• _Exercise_: Starting at the line that holds "A sheet of W2SSe3" and stopping at the line that holds "Within HSE06@PBE, a", restate the records below word for word, with both of those lines included.

Dataset entries
***

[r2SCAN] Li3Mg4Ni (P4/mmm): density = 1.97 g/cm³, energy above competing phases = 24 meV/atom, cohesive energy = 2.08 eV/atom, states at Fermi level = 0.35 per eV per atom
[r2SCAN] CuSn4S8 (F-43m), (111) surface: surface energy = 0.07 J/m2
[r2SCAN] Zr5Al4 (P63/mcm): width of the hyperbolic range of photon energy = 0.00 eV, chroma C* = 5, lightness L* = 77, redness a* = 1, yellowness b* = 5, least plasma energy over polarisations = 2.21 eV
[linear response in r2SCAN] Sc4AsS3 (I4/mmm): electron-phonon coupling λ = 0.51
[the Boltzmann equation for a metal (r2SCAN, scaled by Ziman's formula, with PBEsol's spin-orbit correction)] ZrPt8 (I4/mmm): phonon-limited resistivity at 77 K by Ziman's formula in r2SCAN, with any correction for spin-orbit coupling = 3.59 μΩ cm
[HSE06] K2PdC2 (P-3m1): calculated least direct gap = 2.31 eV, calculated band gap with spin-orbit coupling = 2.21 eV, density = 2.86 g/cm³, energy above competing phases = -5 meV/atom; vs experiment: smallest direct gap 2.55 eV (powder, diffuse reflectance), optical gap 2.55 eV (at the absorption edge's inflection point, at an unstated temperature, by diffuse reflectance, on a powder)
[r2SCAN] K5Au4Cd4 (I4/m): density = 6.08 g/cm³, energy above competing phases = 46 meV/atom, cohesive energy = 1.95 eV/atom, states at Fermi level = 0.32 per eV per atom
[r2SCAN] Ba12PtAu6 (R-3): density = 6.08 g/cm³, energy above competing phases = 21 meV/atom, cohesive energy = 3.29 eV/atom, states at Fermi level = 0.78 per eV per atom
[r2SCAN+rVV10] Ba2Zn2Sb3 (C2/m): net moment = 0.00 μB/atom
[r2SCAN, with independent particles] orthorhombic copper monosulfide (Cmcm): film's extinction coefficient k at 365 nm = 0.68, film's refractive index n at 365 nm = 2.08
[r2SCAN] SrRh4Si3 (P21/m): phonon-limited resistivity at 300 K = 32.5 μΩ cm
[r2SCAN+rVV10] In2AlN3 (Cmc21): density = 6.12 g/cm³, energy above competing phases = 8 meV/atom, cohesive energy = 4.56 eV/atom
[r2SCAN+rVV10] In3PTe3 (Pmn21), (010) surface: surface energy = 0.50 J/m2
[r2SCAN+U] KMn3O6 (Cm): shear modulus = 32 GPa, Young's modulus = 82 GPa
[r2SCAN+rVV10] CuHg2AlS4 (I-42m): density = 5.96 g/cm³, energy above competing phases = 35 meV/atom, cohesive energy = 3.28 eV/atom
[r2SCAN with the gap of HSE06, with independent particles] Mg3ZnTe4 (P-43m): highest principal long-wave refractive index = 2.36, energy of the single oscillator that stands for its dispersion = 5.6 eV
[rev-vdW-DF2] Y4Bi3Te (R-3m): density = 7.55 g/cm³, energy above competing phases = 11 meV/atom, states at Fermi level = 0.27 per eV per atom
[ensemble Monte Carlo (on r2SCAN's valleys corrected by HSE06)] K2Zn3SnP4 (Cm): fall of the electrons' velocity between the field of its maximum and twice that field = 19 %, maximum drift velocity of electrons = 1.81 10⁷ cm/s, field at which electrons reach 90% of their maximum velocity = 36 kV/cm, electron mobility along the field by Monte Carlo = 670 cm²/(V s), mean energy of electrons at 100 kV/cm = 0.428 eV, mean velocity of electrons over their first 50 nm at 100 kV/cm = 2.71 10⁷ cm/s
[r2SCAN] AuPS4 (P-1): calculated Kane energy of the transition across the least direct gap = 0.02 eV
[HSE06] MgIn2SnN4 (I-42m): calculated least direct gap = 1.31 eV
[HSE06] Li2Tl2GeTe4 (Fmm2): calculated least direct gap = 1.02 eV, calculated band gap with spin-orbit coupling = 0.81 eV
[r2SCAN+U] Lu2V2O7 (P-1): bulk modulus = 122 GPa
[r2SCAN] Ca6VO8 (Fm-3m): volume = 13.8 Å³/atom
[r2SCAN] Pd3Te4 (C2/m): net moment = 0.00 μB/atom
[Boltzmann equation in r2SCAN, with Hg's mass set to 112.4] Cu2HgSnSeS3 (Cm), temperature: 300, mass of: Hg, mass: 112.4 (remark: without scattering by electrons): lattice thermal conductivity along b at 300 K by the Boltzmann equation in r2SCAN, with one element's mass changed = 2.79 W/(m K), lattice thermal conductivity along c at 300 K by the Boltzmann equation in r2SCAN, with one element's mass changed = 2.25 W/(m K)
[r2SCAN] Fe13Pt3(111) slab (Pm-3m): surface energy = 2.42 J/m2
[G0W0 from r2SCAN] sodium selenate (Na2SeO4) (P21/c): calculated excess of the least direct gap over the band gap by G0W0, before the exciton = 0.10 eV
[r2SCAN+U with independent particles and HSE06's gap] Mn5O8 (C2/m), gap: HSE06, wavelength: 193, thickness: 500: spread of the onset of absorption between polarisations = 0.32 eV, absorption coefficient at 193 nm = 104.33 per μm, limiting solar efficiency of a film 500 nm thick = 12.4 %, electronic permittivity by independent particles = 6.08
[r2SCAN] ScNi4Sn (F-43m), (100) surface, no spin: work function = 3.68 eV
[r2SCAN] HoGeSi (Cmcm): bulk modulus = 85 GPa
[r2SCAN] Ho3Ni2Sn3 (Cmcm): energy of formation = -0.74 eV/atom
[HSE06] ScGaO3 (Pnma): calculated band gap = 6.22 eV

***

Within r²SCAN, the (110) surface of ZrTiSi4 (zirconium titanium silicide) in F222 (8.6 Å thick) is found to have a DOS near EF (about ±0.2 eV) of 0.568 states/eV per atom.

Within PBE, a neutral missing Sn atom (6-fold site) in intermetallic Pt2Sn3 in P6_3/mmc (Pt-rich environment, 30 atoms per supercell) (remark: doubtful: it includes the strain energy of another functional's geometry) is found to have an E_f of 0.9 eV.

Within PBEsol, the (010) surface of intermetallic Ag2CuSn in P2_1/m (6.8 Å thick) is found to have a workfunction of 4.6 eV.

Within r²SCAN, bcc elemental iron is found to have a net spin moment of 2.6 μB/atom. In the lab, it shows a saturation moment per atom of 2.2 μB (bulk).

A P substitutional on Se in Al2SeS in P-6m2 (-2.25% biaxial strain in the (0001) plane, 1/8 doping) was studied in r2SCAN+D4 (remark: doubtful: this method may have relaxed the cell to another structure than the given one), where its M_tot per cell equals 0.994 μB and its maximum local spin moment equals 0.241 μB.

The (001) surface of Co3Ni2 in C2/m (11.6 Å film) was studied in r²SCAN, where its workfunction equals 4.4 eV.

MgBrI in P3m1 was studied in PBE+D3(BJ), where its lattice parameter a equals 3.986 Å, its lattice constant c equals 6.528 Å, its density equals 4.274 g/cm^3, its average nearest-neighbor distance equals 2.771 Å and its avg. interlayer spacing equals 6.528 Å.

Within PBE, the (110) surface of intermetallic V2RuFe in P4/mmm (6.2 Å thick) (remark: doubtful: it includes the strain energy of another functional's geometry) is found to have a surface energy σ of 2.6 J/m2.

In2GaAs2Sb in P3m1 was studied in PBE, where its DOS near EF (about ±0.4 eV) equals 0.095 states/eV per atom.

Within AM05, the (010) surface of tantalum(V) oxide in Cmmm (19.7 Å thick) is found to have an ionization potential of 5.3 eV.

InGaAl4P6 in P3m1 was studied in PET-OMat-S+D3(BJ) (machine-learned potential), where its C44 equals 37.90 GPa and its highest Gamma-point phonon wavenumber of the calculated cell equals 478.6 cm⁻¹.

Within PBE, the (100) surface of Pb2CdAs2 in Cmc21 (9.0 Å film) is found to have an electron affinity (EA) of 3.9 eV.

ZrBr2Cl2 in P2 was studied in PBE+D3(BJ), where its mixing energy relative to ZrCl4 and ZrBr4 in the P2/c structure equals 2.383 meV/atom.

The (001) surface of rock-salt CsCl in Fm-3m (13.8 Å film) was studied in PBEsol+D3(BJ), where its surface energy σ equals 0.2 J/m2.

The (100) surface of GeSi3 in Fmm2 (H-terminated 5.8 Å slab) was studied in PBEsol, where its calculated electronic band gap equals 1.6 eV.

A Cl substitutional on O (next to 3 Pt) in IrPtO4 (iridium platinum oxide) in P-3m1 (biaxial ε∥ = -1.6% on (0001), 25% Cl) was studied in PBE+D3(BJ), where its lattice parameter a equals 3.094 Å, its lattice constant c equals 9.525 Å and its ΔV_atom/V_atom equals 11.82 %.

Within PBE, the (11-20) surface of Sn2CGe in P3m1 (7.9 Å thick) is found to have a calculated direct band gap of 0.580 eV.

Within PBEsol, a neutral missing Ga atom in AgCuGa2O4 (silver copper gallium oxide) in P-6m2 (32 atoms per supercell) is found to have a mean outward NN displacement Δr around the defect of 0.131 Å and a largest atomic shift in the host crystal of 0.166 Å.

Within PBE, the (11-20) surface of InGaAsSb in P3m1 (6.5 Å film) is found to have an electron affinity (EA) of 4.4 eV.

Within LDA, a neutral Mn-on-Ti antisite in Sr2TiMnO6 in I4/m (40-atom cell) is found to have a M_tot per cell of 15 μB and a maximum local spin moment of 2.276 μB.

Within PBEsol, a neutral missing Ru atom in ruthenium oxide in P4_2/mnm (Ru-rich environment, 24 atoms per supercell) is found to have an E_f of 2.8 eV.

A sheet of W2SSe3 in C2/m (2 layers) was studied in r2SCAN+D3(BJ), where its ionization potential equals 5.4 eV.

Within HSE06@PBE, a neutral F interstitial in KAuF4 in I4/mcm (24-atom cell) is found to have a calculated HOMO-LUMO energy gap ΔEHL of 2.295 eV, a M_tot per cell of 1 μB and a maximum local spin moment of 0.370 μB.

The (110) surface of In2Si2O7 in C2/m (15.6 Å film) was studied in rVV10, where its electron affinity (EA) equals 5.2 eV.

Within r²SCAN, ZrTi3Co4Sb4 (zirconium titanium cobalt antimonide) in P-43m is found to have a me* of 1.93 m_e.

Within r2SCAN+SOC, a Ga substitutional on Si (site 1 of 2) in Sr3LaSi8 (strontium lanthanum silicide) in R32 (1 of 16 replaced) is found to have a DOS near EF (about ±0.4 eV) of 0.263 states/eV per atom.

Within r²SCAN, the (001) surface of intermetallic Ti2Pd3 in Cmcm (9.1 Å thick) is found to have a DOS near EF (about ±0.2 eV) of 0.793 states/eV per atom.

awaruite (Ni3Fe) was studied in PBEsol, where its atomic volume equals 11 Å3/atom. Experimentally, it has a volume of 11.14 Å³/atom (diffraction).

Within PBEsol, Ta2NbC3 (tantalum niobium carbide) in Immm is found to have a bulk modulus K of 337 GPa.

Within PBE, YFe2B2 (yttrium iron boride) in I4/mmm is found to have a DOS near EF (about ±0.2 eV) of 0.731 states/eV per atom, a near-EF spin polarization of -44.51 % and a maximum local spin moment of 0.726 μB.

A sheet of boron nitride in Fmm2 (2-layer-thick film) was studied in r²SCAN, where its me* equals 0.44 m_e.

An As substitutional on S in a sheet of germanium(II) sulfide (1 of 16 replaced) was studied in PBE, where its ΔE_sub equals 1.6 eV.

***

• _Expected output_:
A sheet of W2SSe3 in C2/m (2 layers) was studied in r2SCAN+D3(BJ), where its ionization potential equals 5.4 eV.

Within HSE06@PBE, a neutral F interstitial in KAuF4 in I4/mcm (24-atom cell) is found to have a calculated HOMO-LUMO energy gap ΔEHL of 2.295 eV, a M_tot per cell of 1 μB and a maximum local spin moment of 0.370 μB.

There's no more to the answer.